The global economy faces numerous challenges that will create difficulties for most countries and opportunities for a few other countries. Dani Rodrik describes three factors that will determine the countries that best satisfy the three criteria. Unfortunately, few countries satisfy all three.
Countries that have reasonable public and private debt burdens will do better than heavily indebted nations. Most of the developed world, and most developing countries, face problems that result from excessive public and private debt. Both forms of excessive debt are bad because they interact with each other. Large private debt burdens lead to public debt problems (Spain, Ireland), and excessive public debt limits the ability of governments to respond to economic problems. It also leads to fights over tax policy and redistribution policies, and it limits investment in needed structural changes. It also leads to the kinds of political polarization that we see in most of world.
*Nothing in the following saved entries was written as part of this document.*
{"compound": "W3MoS2Se6", "space_group": "Pm", "system": "As substituting for Se (site 5 of 6), 1 in 12", "method": "GGA-PBE", "remark": "doubtful: the moment doesn't fit the electron count, so bands are partly filled on this k-mesh", "calculated largest E_g near the Fermi energy [eV]": 0.584, "calculated E_gap (HOMO-LUMO) [eV]": 0.000}
{"compound": "orthorhombic GeSiO4", "space_group": "C222_1", "system": "neutral lithium interstitial defect, 24-atom cell, from the pure elements", "method": "GGA-PBEsol", "formation energy [eV]": -0.4}
{"compound": "Bi3SbSeTe5", "space_group": "P1", "system": "Pb substituting for Sb, 1 in 4", "method": "r2SCAN+rVV10", "ΔE_sub [eV]": -0.3}
{"compound": "monoclinic Ge2Si5", "space_group": "Cm", "system": "neutral germanium vacancy (site 3 of 4), 42-atom cell", "method": "LDA", "calculated E_gap (HOMO-LUMO) [eV]": 0.000}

DFT results

[r2SCAN shifted to the HSE06 gap] Rb₄CuHg₃F₁₂ [I4/mmm]: static index of refraction (electronic only) = 1.61, clamped-ion dielectric permittivity ε(∞) = 2.60, refractive index at 589 nm = 1.65, long-wavelength Δn = 0.023, birefringence at a wavelength of 589 nm = 0.038, ν_d = 21
[r2SCAN+rVV10 shifted to the HSE06 gap] Sr₄Sn₂Se₉ [Pbam]: static index of refraction (electronic only) = 2.64, clamped-ion dielectric permittivity ε(∞) = 6.95, refractive index at 589 nm = 3.16, long-wavelength Δn = 0.255, birefringence at a wavelength of 589 nm = 0.636, direct optical absorption onset E_onset at 1 μm⁻¹ = 1.87 eV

Task: estimate the HSE06 result for K2SbB3O8 (P21/c).
Answer: computed band gap Eg 5.8 eV

Task: estimate the r2SCAN result for Ba3Al (Pnma).
Answer: computed band gap Eg 0.0 eV

Q: What does r2SCAN give for Ir2ZrSn (P63/mmc)?
A: The computed band gap Eg is 0.0 eV.

Task: estimate the r2SCAN result for RuIr5B4 (C2/m).
Answer: computed band gap Eg 0.0 eV

Task: estimate the HSE06 result for CaY2Te2Se2 (P2/m).
Answer: computed band gap Eg 1.7 eV

Q: What does HSE06 give for KGdPo2 (R-3m)?
A: The computed band gap Eg is 1.6 eV.

Task: estimate the HSE06 result for K3Sc3ZrSe8 (R-3m).
Answer: computed band gap Eg 1.9 eV

Task: estimate the HSE06 result for Sr6MnO8 (Fm-3m).
Answer: computed band gap Eg 3.4 eV

Task: estimate the HSE06 result for AgScTe2 (P2/m).
Answer: computed band gap Eg 1.0 eV

Task: estimate the HSE06 result for Eu2YTaO7 (Cmcm).
Answer: computed band gap Eg 3.2 eV

Task: estimate the HSE06 result for LaGaBi2 (P21/m).
Answer: computed band gap Eg 0.0 eV

Q: What does r2SCAN give for NdNi9Si2 (I41/amd) (remark: 4f levels left out)?
A: The computed band gap Eg is 0.0 eV.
DFT results

With PET-OMat-S (machine-learned potential), we obtain for the (100) surface of Y2Ge5 (Pmmn) (5.8 Å film) a surface energy of 1.00 J/m².
With DFT-PBEsol, we obtain for ordered Ta0.5Nb0.5P (#7) a bulk modulus of 212 GPa.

HSEsol gives Ni substituting for B in Mg3BN3 in P4/mmm (1 in 4) (remark: doubtful) a theoretical largest energy gap near the Fermi level of 0.859 eV.

DFT-PBEsol predicts that a Cs dopant on a K site in tetragonal perovskite KNbO3 (1/8 substitution) has a theoretical largest energy gap near the Fermi level of 1.554 eV and a theoretical gap between the highest occupied and lowest unoccupied levels of 1.554 eV.

DFT-HSE06 gives a Sb dopant on a Se site in Cd7S5Se2 in I-4m2 (1/4 substitution) a theoretical largest energy gap near the Fermi level of 0.852 eV and a theoretical gap between the highest occupied and lowest unoccupied levels of 0.000 eV.

DFT-HSE06 gives a Ge dopant on a Sb site (next to 2 S) in ordered Sb2S1.5Te1.5 in P1 (1/12 substitution) a theoretical largest energy gap near the Fermi level of 0.962 eV and a theoretical gap between the highest occupied and lowest unoccupied levels of 0.000 eV.

r2SCAN+D3(BJ)-ATM gives ScOF in P41212 a theoretical largest energy gap near the Fermi level of 4.802 eV and a theoretical gap between the highest occupied and lowest unoccupied levels of 4.802 eV.

DFT-HSE06 predicts that BaZrO3 in I4/mcm has a theoretical largest energy gap near the Fermi level of 4.728 eV and a theoretical gap between the highest occupied and lowest unoccupied levels of 4.728 eV. Experimentally, BaZrO3 (cubic perovskite, Pm-3m) has a band gap of 4.8 eV (powder, UV-visible spectroscopy).

DFT-r2SCAN predicts that a Sb dopant on a Mn site in Y2ZnMnO6 in C2/m (1/4 substitution) (remark: doubtful) has a theoretical largest energy gap near the Fermi level of 1.772 eV.

DFT-HSE06 gives a neutral Zn-on-Te antisite (site 4 of 4) in ordered ZnSe0.2Te0.8 in Cm (periodic cell with 30 atoms) a theoretical largest energy gap near the Fermi level of 1.103 eV and a theoretical gap between the highest occupied and lowest unoccupied levels of 1.103 eV.

DFT-HSE06 predicts that Sb substituting for Se in a sheet of Ga2SeS (1 in 8) has a theoretical largest energy gap near the Fermi level of 1.689 eV, a theoretical gap between the highest occupied and lowest unoccupied levels of 0.891 eV, a M_tot per cell of 1 μB and a maximum local spin moment of 0.257 μB.

DFT-PBEsol gives Ga3P2As in Cc a theoretical largest energy gap near the Fermi level of 1.323 eV and a theoretical gap between the highest occupied and lowest unoccupied levels of 1.323 eV.

HSE06+D3(BJ) gives ordered MoS1.5Se0.5 in R3m a theoretical largest energy gap near the Fermi level of 0.600 eV and a theoretical gap between the highest occupied and lowest unoccupied levels of 0.600 eV. As measured, MoS1.5Se0.5 (alloy, P63/mmc) has an optical gap of 1.79 eV (1 layer, photoluminescence).

PBEsol+U predicts that Pb substituting for Al in chalcopyrite CuAlS2 in I-42d (1 in 8) has a theoretical largest energy gap near the Fermi level of 1.397 eV and a theoretical gap between the highest occupied and lowest unoccupied levels of 0.000 eV. When undoped CuAlS2 (chalcopyrite, I-42d) is measured, the band gap is 3.49 eV.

Countries that are not reliant on the world economy will have a better chance for success. Countries that have current account imbalances will have more problems. For example, Turkey, which has a current account deficit, will have more difficulty tapping into the global financial market for capital. Countries like China, which have current account surpluses, will receive pressures to limit mercantilistic practices.
Countries that have a middle class and a large domestic market will do better than countries that depend upon exports for growth. These countries usually benefit as well from a democratic system that is needed for making better decisions and resolving conflict between interest groups. China and Russia, for example, are limited by two of these problems. Argentina and Turkey are limited by reliance on authoritative regimes.
Only a handful of countries satisfy each of these criteria. They include, India, Brazil and South Korea.